▸ **Exercise goal**
From the text below on unbaptized infants, list every sentence that contains the word "baptism", whether capitalized or not.
::: Extracted text
Some theologians, indeed the
majority since Abelard (1079-1142), limit the proposition of the universality
of the redemption by denying that it extends as such to unbaptized infants who
have died without coming to the use of their mental and spiritual faculties.
How do they come to impose this unexpected limitation> Their reasons can be
summarized as follows.
Baptism, either of water or
desire, is absolutely necessary to salvation. But the children in question are
incapable of eliciting the mental act of desire for baptism. Therefore, they
can be saved only by baptism of water. The salient point in this argument is
the assertion that children cannot be saved by the baptism of desire because
they are incapable of any mental act. How can on be certain of this? If we can
demonstrate that in their death children too awaken to the full possession of
their mental and spiritual powers, the argument breaks down.
::::::
::: Supplied information
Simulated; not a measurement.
{"material": "amorphous SiO₂/largely crystalline HfO₂ with an oxide layer of 75% Te and 25% Dy", "family": "dipole layers between amorphous silica and largely crystalline hafnia", "design": {"dopant": "Te", "codopant": "Dy", "share": 25}, "added_cations_1e14_per_cm2": {"Dy": 1.81, "Te": 5.44}, "method": "Learned potentials made this structure. NEP89 quenched the two films, and PET-MAD relaxed them, and then, with every mass set to 25 u, melted the middle of the stack at 5000 K, held it at 3200 K for 4.5 ps, cooled it to 1400 K in 9 ps and then to 100 K, and relaxed it. r²SCAN in our DFT code at 500 eV (PAW, Γ point, dipole correction) then relaxed it for up to 12 steps, towards 0.12 eV/Å. Atoms tagged 0 stayed where the potentials put them, and those tagged 2 moved as one body. The undoped stacks' and crystalline oxides' values were calculated beforehand in our DFT code, with the same PAW files. A threshold shift is the vacuum step of a blank, which is the same stack with a layer of HfO₂, less this stack's. The learned potential is poor for open 4f shells, so it melted Y in place of Dy, and only the DFT relaxation tells the two apart. There Dy is trivalent, with its 4f electrons held in the core, so their levels are left out of the gap.", "check_against_measurements": "This method missed its check: for six elements, differences between mean shifts were 0.32 V off, where 0.25 was allowed and predicting no change gives 0.44. That supports a large change's direction, and not its size. The other quantities are unchecked. Measured with Dy alone, in other stacks: about −0.25 V from a 1 nm cap, of which an unknown share reached the interface (Van Elshocht et al., Journal of Vacuum Science and Technology B 27, 209, 2009). No measured shift was compared for Te.", "limits": "There is no silicon channel, gate metal or fixed charge, and the layer was put at the interface by hand. The potentials have no explicit long-range electrostatics. PET-MAD's energies favour large dipoles more than r²SCAN's do, so it probably exaggerates differences between layers. The slab's free faces can set its gap. The melt's height is fixed by an assumed volume for each oxide, which the added thickness mostly repeats.", "note": "This is one small glass. Its step scatters from glass to glass by 0.6 to 1.2 V, depending on the layer, so only the mean of many is a prediction. A state's shares are as our DFT code divides it among the atoms, and another division would give other shares.", "caution": "Some of these results are doubtful; see the notes after them.", "zero_of_the_shifts": "The blank only adds HfO₂ to HfO₂, which should shift nothing, yet its vacuum step lies 0.26 ± 0.05 V from that of the stack with no layer, for an unknown cause. So the zero of these shifts is unsure by about that much, and those from the blank were mostly more negative than the measured ones.", "threshold_shift_of_all_cells_V": {"mean": -0.775, "standard_error": 0.076, "cells": 127, "mean_from_the_stack_with_no_layer": -0.503}, "r2SCAN": {"vacuum_step_hafnia_less_silica_eV": -2.002, "slab_gap_eV": 3.743, "highest_filled_state_shares": {"O": 0.91, "Si": 0.03, "Hf": 0.01, "Te": 0.05, "Dy": 0.01}, "lowest_empty_state_shares": {"O": 0.44, "Si": 0.0, "Hf": 0.07, "Te": 0.48, "Dy": 0.0}, "threshold_shift_V": 1.254, "largest_force_left_eV_per_angstrom": 0.111, "dopants": {"Dy": {"effective_coordination_number": 5.33, "oxygen_bond_angstrom": 2.239, "share_of_its_oxygens_on_Si": 0.25, "share_of_its_oxygens_on_Hf": 0.67}, "Te": {"effective_coordination_number": 3.42, "oxygen_bond_angstrom": 1.936, "share_of_its_oxygens_on_Si": 0.1, "share_of_its_oxygens_on_Hf": 0.7}}, "Si_O_Si_bridges": 45, "oxygens_on_one_Si": 6, "O_O_bonds": 0}, "structure_from_the_learned_potentials": {"cell_angstrom": [10.5, 10.5, 30.0], "elements": "O Si Si O Si Si O O O O O O O O Si Si O Si O O Si O Si O O O O O O O O O Si Si Si Si O Si O O O O O O O O O Si Si Si O O Si O Si Si Si O O Si O Si O O O O O O O O Si O O O O Hf O Hf Hf O O Hf O O Hf O O O O O O O O O Hf O O O O Hf Hf O Hf Hf Hf O O Hf O Hf O O Hf Hf Hf O Hf O Hf Hf O Hf O O O O O O O O O O O O Hf O O Hf O O Hf Hf O O O O O O Te Te O O O O O Dy O O O Te O Dy Te Te Te O O", "tags": "00111101010010011110101010000111100000111001111110000100010111100000100121211221211121122222111212121221122221222221121211111112212111122221121211111111111111111111111", "positions_angstrom": [[3.792, 8.636, 7.766], [7.759, 6.128, 6.033], [9.581, 1.159, 9.54], [6.776, 8.912, 15.795], [10.443, 8.795, 9.043], [2.396, 8.957, 10.918], [2.529, 9.743, 5.837], [4.235, 5.367, 9.983], [0.84, 8.974, 7.64], [9.668, 7.356, 9.117], [9.82, 1.981, 8.169], [0.315, 0.647, 6.149], [0.881, 8.913, 10.367], [5.934, 2.507, 5.743], [5.158, 8.145, 8.507], [5.571, 0.916, 12.099], [7.575, 3.883, 11.852], [3.183, 1.03, 9.22], [4.309, 1.906, 12.294], [5.305, 6.587, 8.125], [0.128, 1.463, 12.399], [7.894, 6.068, 7.644], [4.408, 6.782, 10.813], [7.062, 10.428, 5.697], [6.327, 3.194, 9.645], [6.581, 5.103, 5.585], [7.075, 1.338, 7.895], [5.059, 8.904, 5.46], [7.426, 7.683, 5.624], [5.216, 8.055, 10.113], [2.616, 9.205, 12.527], [5.988, 0.725, 10.525], [7.767, 3.554, 10.299], [0.003, 4.905, 6.172], [1.467, 10.311, 6.922], [2.9, 5.617, 5.966], [6.392, 8.9, 7.765], [5.436, 4.038, 6.05], [2.93, 4.156, 12.266], [2.876, 7.404, 10.779], [8.406, 2.05, 10.207], [0.161, 3.307, 6.019], [8.515, 2.015, 5.846], [4.901, 6.471, 12.261], [10.428, 0.038, 13.207], [0.122, 1.178, 10.792], [2.809, 2.262, 10.22], [7.822, 2.822, 13.051], [6.063, 1.649, 9.156], [7.073, 1.446, 6.276], [10.377, 5.223, 7.771], [4.625, 1.343, 8.474], [3.629, 8.592, 6.13], [8.651, 4.788, 9.721], [6.535, 8.962, 6.126], [9.963, 1.967, 6.549], [4.356, 5.309, 8.39], [1.631, 1.98, 12.64], [9.2, 5.596, 5.451], [2.913, 2.632, 11.834], [3.176, 10.146, 10.115], [3.835, 9.379, 13.61], [9.414, 10.078, 9.142], [1.372, 5.433, 5.498], [4.016, 4.548, 5.379], [2.956, 5.472, 7.592], [5.168, 4.098, 7.666], [2.117, 0.875, 7.995], [9.424, 2.428, 12.953], [3.246, 7.139, 5.558], [9.157, 5.873, 8.624], [7.298, 3.623, 14.34], [4.289, 7.494, 24.621], [4.244, 3.926, 20.966], [0.792, 10.308, 24.576], [5.979, 0.044, 20.426], [4.166, 9.202, 20.936], [0.791, 3.689, 23.086], [4.292, 8.94, 23.099], [1.507, 8.799, 16.669], [6.043, 5.104, 22.604], [2.716, 5.376, 20.541], [9.835, 7.045, 19.73], [2.23, 6.973, 19.471], [4.29, 3.688, 23.088], [7.778, 3.986, 21.052], [2.931, 4.311, 18.826], [6.043, 10.353, 22.614], [0.79, 5.054, 24.561], [7.788, 10.308, 24.575], [7.793, 5.055, 24.561], [2.541, 5.102, 22.605], [7.513, 6.442, 20.212], [7.722, 1.106, 20.546], [2.453, 0.246, 20.538], [7.788, 2.25, 24.617], [7.785, 0.197, 17.731], [7.788, 7.495, 24.62], [4.311, 1.243, 20.804], [6.04, 6.35, 24.191], [9.345, 5.191, 20.436], [4.289, 2.248, 24.619], [0.791, 8.942, 23.101], [4.354, 2.62, 19.254], [6.367, 4.221, 15.952], [2.541, 2.574, 22.804], [9.541, 7.827, 22.809], [7.791, 8.941, 23.1], [9.539, 10.354, 22.619], [6.056, 5.115, 20.537], [6.04, 7.827, 22.808], [2.54, 10.355, 22.617], [9.54, 6.349, 24.191], [9.539, 1.107, 24.2], [2.54, 6.35, 24.191], [0.832, 9.306, 20.919], [9.685, 0.215, 20.451], [0.791, 2.25, 24.616], [7.769, 2.346, 18.781], [6.04, 1.103, 24.198], [4.255, 8.886, 17.083], [0.818, 8.145, 18.606], [7.345, 2.793, 16.885], [9.75, 9.397, 18.826], [0.814, 4.43, 20.711], [5.78, 1.299, 18.789], [0.812, 1.41, 20.782], [9.54, 2.575, 22.806], [4.295, 10.306, 24.573], [6.881, 1.495, 12.864], [4.292, 5.054, 24.561], [4.513, 6.461, 20.435], [1.443, 5.812, 14.805], [9.189, 4.056, 18.866], [4.119, 8.086, 19.183], [9.541, 5.102, 22.604], [6.039, 2.575, 22.805], [7.789, 3.689, 23.087], [2.541, 7.828, 22.809], [2.521, 9.466, 18.897], [5.396, 7.45, 15.97], [2.54, 1.105, 24.199], [8.018, 9.083, 20.836], [0.791, 7.494, 24.62], [6.099, 3.852, 19.056], [0.94, 3.929, 16.854], [3.274, 10.334, 14.804], [5.131, 10.026, 12.852], [3.335, 5.025, 16.951], [8.112, 8.057, 19.203], [6.876, 6.07, 16.284], [4.492, 6.46, 17.679], [4.2, 7.97, 14.361], [6.012, 8.841, 19.215], [0.248, 6.66, 17.278], [0.746, 2.895, 18.881], [4.567, 5.432, 15.253], [9.623, 1.531, 18.875], [4.515, 3.513, 16.958], [2.777, 10.2, 16.696], [0.754, 0.787, 15.886], [3.269, 5.839, 13.471], [10.131, 10.099, 15.053], [6.876, 0.307, 16.153], [0.049, 5.328, 15.964], [8.47, 0.616, 15.074], [2.621, 1.651, 18.895]]}, "structure_after_r2SCAN": {"cell_angstrom": [10.5, 10.5, 30.0], "elements": "O Si Si O Si Si O O O O O O O O Si Si O Si O O Si O Si O O O O O O O O O Si Si Si Si O Si O O O O O O O O O Si Si Si O O Si O Si Si Si O O Si O Si O O O O O O O O Si O O O O Hf O Hf Hf O O Hf O O Hf O O O O O O O O O Hf O O O O Hf Hf O Hf Hf Hf O O Hf O Hf O O Hf Hf Hf O Hf O Hf Hf O Hf O O O O O O O O O O O O Hf O O Hf O O Hf Hf O O O O O O Te Te O O O O O Dy O O O Te O Dy Te Te Te O O", "tags": "00111101010010011110101010000111100000111001111110000100010111100000100121211221211121122222111212121221122221222221121211111112212111122221121211111111111111111111111", "positions_angstrom": [[3.792, 8.636, 7.766], [7.759, 6.128, 6.033], [9.61, 1.158, 9.538], [6.958, 8.971, 15.807], [10.465, 8.788, 9.054], [2.43, 8.962, 10.934], [2.529, 9.743, 5.837], [4.24, 5.371, 9.984], [0.84, 8.974, 7.64], [9.678, 7.355, 9.124], [9.82, 1.981, 8.169], [0.315, 0.647, 6.149], [0.912, 8.898, 10.379], [5.934, 2.507, 5.743], [5.158, 8.145, 8.507], [5.657, 0.901, 12.072], [7.617, 3.877, 11.841], [3.187, 1.034, 9.218], [4.387, 1.877, 12.283], [5.305, 6.587, 8.125], [0.212, 1.465, 12.352], [7.894, 6.068, 7.644], [4.44, 6.783, 10.808], [7.062, 10.428, 5.697], [6.347, 3.184, 9.645], [6.581, 5.103, 5.585], [7.075, 1.338, 7.895], [5.059, 8.904, 5.46], [7.426, 7.683, 5.624], [5.232, 8.062, 10.108], [2.699, 9.222, 12.543], [6.045, 0.709, 10.498], [7.792, 3.541, 10.287], [0.003, 4.905, 6.172], [1.467, 10.311, 6.922], [2.9, 5.617, 5.966], [6.392, 8.9, 7.765], [5.436, 4.038, 6.05], [3.039, 4.139, 12.295], [2.912, 7.41, 10.81], [8.441, 2.04, 10.221], [0.161, 3.307, 6.019], [8.515, 2.015, 5.846], [4.974, 6.477, 12.244], [10.501, 0.023, 13.128], [0.199, 1.202, 10.744], [2.86, 2.275, 10.222], [7.912, 2.804, 13.013], [6.067, 1.647, 9.145], [7.073, 1.446, 6.276], [10.377, 5.223, 7.771], [4.625, 1.343, 8.474], [3.629, 8.592, 6.13], [8.659, 4.783, 9.713], [6.535, 8.962, 6.126], [9.963, 1.967, 6.549], [4.356, 5.309, 8.39], [1.711, 1.97, 12.626], [9.2, 5.596, 5.451], [2.999, 2.623, 11.835], [3.19, 10.154, 10.12], [3.958, 9.379, 13.582], [9.44, 10.073, 9.166], [1.372, 5.433, 5.498], [4.016, 4.548, 5.379], [2.956, 5.472, 7.592], [5.168, 4.098, 7.666], [2.117, 0.875, 7.995], [9.515, 2.43, 12.911], [3.246, 7.139, 5.558], [9.157, 5.873, 8.624], [7.426, 3.594, 14.32], [4.54, 7.608, 24.642], [4.495, 4.02, 20.99], [1.042, 10.423, 24.598], [6.224, 0.12, 20.426], [4.408, 9.289, 20.942], [1.042, 3.803, 23.108], [4.542, 9.054, 23.12], [1.722, 8.843, 16.669], [6.294, 5.218, 22.626], [2.967, 5.459, 20.557], [10.075, 7.134, 19.766], [2.468, 7.035, 19.464], [4.541, 3.802, 23.11], [8.028, 4.093, 21.085], [3.172, 4.375, 18.858], [6.294, 10.468, 22.636], [1.041, 5.168, 24.583], [8.039, 10.422, 24.597], [8.044, 5.169, 24.583], [2.792, 5.216, 22.627], [7.755, 6.509, 20.187], [7.963, 1.185, 20.53], [2.701, 0.324, 20.548], [8.039, 2.364, 24.638], [8.037, 0.303, 17.681], [8.039, 7.609, 24.641], [4.571, 1.331, 20.834], [6.29, 6.464, 24.213], [9.596, 5.267, 20.454], [4.539, 2.362, 24.641], [1.042, 9.056, 23.123], [4.603, 2.679, 19.278], [6.541, 4.266, 15.917], [2.792, 2.688, 22.825], [9.792, 7.942, 22.831], [8.041, 9.055, 23.122], [9.79, 10.468, 22.641], [6.306, 5.182, 20.56], [6.29, 7.941, 22.83], [2.791, 10.469, 22.638], [9.79, 6.463, 24.213], [9.79, 1.221, 24.222], [2.791, 6.464, 24.213], [1.077, 9.398, 20.95], [9.931, 0.302, 20.459], [1.041, 2.364, 24.637], [8.024, 2.409, 18.755], [6.291, 1.217, 24.22], [4.457, 8.962, 17.058], [1.06, 8.203, 18.605], [7.582, 2.924, 16.895], [9.99, 9.462, 18.846], [1.062, 4.503, 20.744], [6.005, 1.339, 18.778], [1.059, 1.492, 20.797], [9.79, 2.689, 22.827], [4.545, 10.42, 24.594], [6.968, 1.478, 12.841], [4.542, 5.168, 24.583], [4.763, 6.537, 20.408], [1.581, 5.822, 14.853], [9.438, 4.12, 18.901], [4.357, 8.169, 19.19], [9.792, 5.216, 22.625], [6.289, 2.689, 22.826], [8.04, 3.804, 23.108], [2.792, 7.942, 22.83], [2.749, 9.53, 18.907], [5.575, 7.497, 15.927], [2.791, 1.219, 24.22], [8.243, 9.164, 20.836], [1.041, 7.609, 24.642], [6.35, 3.896, 19.098], [1.151, 3.98, 16.903], [3.473, 10.364, 14.789], [5.247, 9.998, 12.807], [3.552, 5.088, 16.982], [8.37, 8.129, 19.208], [7.057, 6.124, 16.191], [4.717, 6.528, 17.66], [4.338, 7.986, 14.35], [6.248, 8.916, 19.205], [0.446, 6.697, 17.321], [1.002, 2.972, 18.929], [4.704, 5.466, 15.247], [9.885, 1.593, 18.878], [4.736, 3.59, 16.987], [2.977, 10.243, 16.657], [0.933, 0.783, 15.734], [3.369, 5.83, 13.482], [10.285, 10.091, 14.973], [7.084, 0.351, 16.131], [0.216, 5.35, 16.034], [8.64, 0.614, 15.018], [2.874, 1.713, 18.921]]}, "notes_on_the_results": {"known_limit": "Where our DFT code holds a lanthanide's 4f shell in the core, it uses pslibrary's PAW files with an added f projector. That projector was set by agreement with VASP, so a repeat in VASP isn't wholly independent. "}, "run_times": ["melt and quench of 2 cells with the learned potential PET-MAD, 64 runs (167 atoms): 2,079 to 9,464 s each on 4 vCPUs (AMD EPYC, Intel Xeon).", "r²SCAN relaxation in our DFT code, 127 runs (167 atoms): 166 to 764 s each on 16 vCPUs (AMD EPYC, Intel Xeon).", "HSE06 single point in our DFT code, 4 runs (167 atoms): 463 to 773 s each on 16 vCPUs (AMD EPYC)."]}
::::::
▸ **Exercise output**
- Baptism, either of water or desire, is absolutely necessary to salvation.
- But the children in question are incapable of eliciting the mental act of desire for baptism.
- Therefore, they can be saved only by baptism of water.
- The salient point in this argument is the assertion that children cannot be saved by the baptism of desire because they are incapable of any mental act.